FaZe begins his adventure in a Skyrim quest-like walk through the woods. Afterward, we see him enter a typical gamer’s room — complete with a sick computer setup, week-old clothes, and potentially lethal pizza. 

He can’t stand the stench, so he quickly gets out of the area. 

He then enters Irish Spring Land — where everything just smells fresh. Upon entering, he exclaims, “This is what I pictured the afterlife like!” 

That’s not even the best part of the trip. 

After a quick costume change, FaZe finally tries the Irish Spring Nice-Smelling Gaming Shower. It combines what gamers thought was impossible: a gaming chair, a TV, a console, and a bathing mechanism enclosed in a transparent plexiglass exterior. As Faze concentrates on his game, the shower takes care of his stank.  
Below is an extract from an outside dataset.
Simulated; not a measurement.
{"formula": "Pd3TlH", "space_group": "Pm-3m", "property": "plasma frequency and Fermi velocity", "method": {"name": "r²SCAN", "program": "The DFT code and BoltzTraP2 26.3.1", "known_error": "In our tests on 28 metals, its plasma frequencies missed the measured ones by 13% in the median and were mostly too high, most of all in the magnets Fe and FeSn, at 1.7 and 2.6 times the measured."}, "notes": ["BoltzTraP2 interpolated the bands from 140 irreducible k-points. The sums over the Fermi surface are at 300 K, without spin–orbit coupling. The plasma frequency is Drude's, unscreened. All electrons are taken to have one mean free path λ, which isn't calculated. Correlations that make electrons heavier are left out."], "structure": {"cell": {"a": 4.091}, "sites": [["Pd", "3c", 0, 0.5, 0.5], ["Tl", "1a", 0, 0, 0], ["H", "1b", 0.5, 0.5, 0.5]], "relaxed_in": "r²SCAN", "starting_structure": "a calculated one from the Materials Project"}, "values": {"plasma_frequency_eV": 2.75, "rms_fermi_velocity_1e5_m_per_s": 7.16, "resistivity_times_mean_free_path_1e-16_ohm_m2": 48.5}, "ground_state": {"method": "r²SCAN", "program": "dft", "energy_above_hull_meV_per_atom": 0, "magnetic_order": "none"}, "notes_on_the_results": {"notes": ["On their own k-mesh, these sums have 0.078 states per eV and atom at the Fermi level."]}, "run_times": {"this_property": ["r²SCAN single point with band energies, 3 runs (5 atoms, 686 k-points): from 6 s (bands at 56 k-points) to 13 s (bands at 320 k-points) on 4 vCPUs (AMD EPYC), summing to 27 s.", "BoltzTraP2, band interpolation and Boltzmann transport, 2 runs (5 atoms, 6 bands): 9 s (56 irreducible k-points) and 13 s (140 irreducible k-points) on 4 vCPUs (AMD EPYC).", "Together these used 3.3 vCPU-minutes."]}}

What does the FaZe Clan leader have to say about it? 

“You know what? This is the life! I’m not leaving. Thank you, the Chosen One, for showing me the real way to game.” FaZe Santana

Takeaway

While viewers loved the concept, sharing comments such as “New setup for 2022?!?!” and “This some gamer gamer sh*t,” if you don’t have an Irish Spring Nice-Smelling Gaming Shower at home, which you likely don’t, please be responsible for your own gunk. 

Your housemates will thank you for it.